On this disposition of the case it is unnecessary to consider whether respondent’s principal reliance — his action in revoking the permission previously granted to petitioner to adopt the accrual method, coupled with the provisions of section 41 permitting him to require the use of a system which would clearly reflect the taxpayer’s income — would be adequate to sustain the deficiency.

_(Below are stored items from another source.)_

Computed values

subsurface interstitial O under the stepped Ir(211) surface, the most weakly bound atom of an adsorbed layer of 9.6 O atoms/nm² (7 per cell), with the others left on the surface, most stable site up to 2.15 Å deep by RPBE on rescaled rev-vdW-DF2 geometries (remark: the same calculation in rev-vdW-DF2 missed its lab check on pure metals; metastable, as a structure with another adatom moved lies lower) => ΔE relative to on-surface O 1.87 eV
N_O in amorphous In-Ga-Zn-O (In:Ga:Zn = 2:1:3), O position with first-shell Zn at 1.98, 2.08 Å and In at 2.17, 2.22 Å in the undefected host, EF at the CB minimum, (1/2)N2 and (1/2)O2 as energy references by r2SCAN (remark: a learned potential made the glass; not checked against measurements, and a related check on crystals missed; a single hole may be bound too weakly; one site in one model) => energy of formation for charge state 0 4.77 eV
gas-phase conversion of InF3 to InF2I via protonolysis by HI with release of HF by PW6B95-D3(BJ)//ωB97X-D3(BJ) => heat of reaction ΔH at 298 K -98.7 kJ/mol
amorphous Si36O75H6 cell representing SiO2 with one OH per six silicon atoms, one HCl molecule, deepest energy well in a single cell, centered 2.49 Å from the closest atom of the undisturbed matrix, with a closest contact of 1.69 Å between H and O by r²SCAN+rVV10 (remark: not checked against measurements; the glass is a bond-switching model) => solution energy (relative to the free gas, negative if bound) -0.52 eV, zero-point energy correction to the solution energy 0.06 eV
GaN (wurtzite), stress-free, lowest unconstrained path found for polarization reversal in 48 formula units by HSE06 on r²SCAN+rVV10 geometries (remark: not checked against measurements) => polarization switching barrier 116.4 meV per formula unit
hexafluorobutadiene adsorbed on Ge(100)-(2×1), with one H on each dimer atom, coverage 0.78 per nm², reacted: C4HF6 (with H from the surface, on Ge), 1 C-F bond opened and 1 C-F bond formed by RPBE-D3//r²SCAN+rVV10 (remark: not checked against measurements; other products may be lower) => adsorption energy of the reacted state relative to the gas-phase molecule (negative if exothermic) -1.95 eV
amorphous Si3N4 with 4.3 NH2 and 4.3 NH per nm², Mo(CO)6 adsorbed on a full inhibitor layer of HCOOH (bound by HCOOH + NH2* → CHO2* + NH3; 4.3 per nm²), 1.16 nm² cell by rev-vdW-DF2//r²SCAN+rVV10 (remark: not checked against measurements; one patch of a glass that a learned potential made; the slab has a lower form) => molecular adsorption energy, E(surface + molecule) − E(surface) − E(molecule) -0.46 eV
SiO2-covered Si(110) (model #2), Si atom (bonded to 1 O at 1.64 Å and 3 Si at 2.31 to 2.33 Å; 2.0 Å into the Si from the interface) in a stack by r²SCAN ΔSCF on HSE06 geometries (remark: atoms' shifts narrowly missed their lab check; one small model of the interface; the frozen core made Si's shifts 12% too large in test molecules) => Si 2p BE shift (reference: mean Si⁰ peak position inside the Si layer) 0.68 eV
orthorhombic NiSi (nickel silicide) [#62], O substituting for Si in an off-center position by r2SCAN (remark: not checked against measurements) => formation energy relative to the most stable O site in the extreme Ni-rich limit, where a native defect has zero formation energy 0.00 eV, formation energy relative to the most stable O site in the extreme Si-rich limit, where a native defect has zero formation energy 3.86 eV, relative formation energy of O (most stable site = 0) at chemical potentials midway between the two limits 1.75 eV
layered hexagonal (held flat) AlN with Sc on 16.7% of the cation sites, clamped to the wurtzite phase's (0001) plane at 0% biaxial strain, one quasi-random Al40Sc8N48 cell by PBEsol (remark: not checked against measurements) => lattice parameter a 3.187 angstrom, lattice constant c 4.434 angstrom
SiClN(CH3)2 adsorbed on Si-terminated ZrSi2(021) (axes c < a < b) by rev-vdW-DF2 => minimum Si(ads)-Si(surf) bond distance 2.35 angstrom, shortest Si–Zr bond length between adsorbate and surface 2.98 angstrom, adsorbate C–N bond length 1.48 angstrom, adsorbate N–Si bond length 1.79 angstrom, adsorbate Si–Cl bond length 2.11 angstrom
α-cristobalite SiO2(101) with 4.9 single silanols per nm², band of the torsion of OH bonded to Si (mixed with the Si-O stretch of OH bonded to Hf and Si; bend of OH bonded to Hf; one mode per cell) at the reacting site after the step O-HfCl3* + H2O → O-HfCl2(OH)* + HCl (earlier: HfCl4 binds at O-H and loses Cl as HCl), 1.6 nm² cell by r²SCAN+rVV10 (remark: the product may have lower forms) => contribution of the assigned motion to the band 31 %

The remaining contention on behalf of petitioner, however, requires consideration. This is the claim that the dividends on the securities held as collateral by the creditor banks should be treated as having been applied by them to interest and accordingly that to that extent these payments were actually made in cash. Petitioner does not question his obligation to treat the dividends received as income. Under the circumstances, general principles of law would require application of the funds paid on his behalf to the discharge of the interest obligation. Ohio Savings Bank & Trust Co. v. Willys Corporation, (C. C. A., 2d Cir.), 8 Fed. (2d) 463; Theodore B. Plunkett, 41 B. T. A. 700, 709; affd. (C. C. A., 1st Cir.), 118 Fed. (2d) 644. Even if the creditor failed to make the application, a point on which the present record is none too clear, it could still be so treated for purposes of determining the income tax consequences. Estate of Paul M. Bowen, 2 T. C. 1, 5-7. The stipulated amount of the dividends in question should accordingly be added as cash payments in computing the deficiency.

Decision will be entered under Bale 50.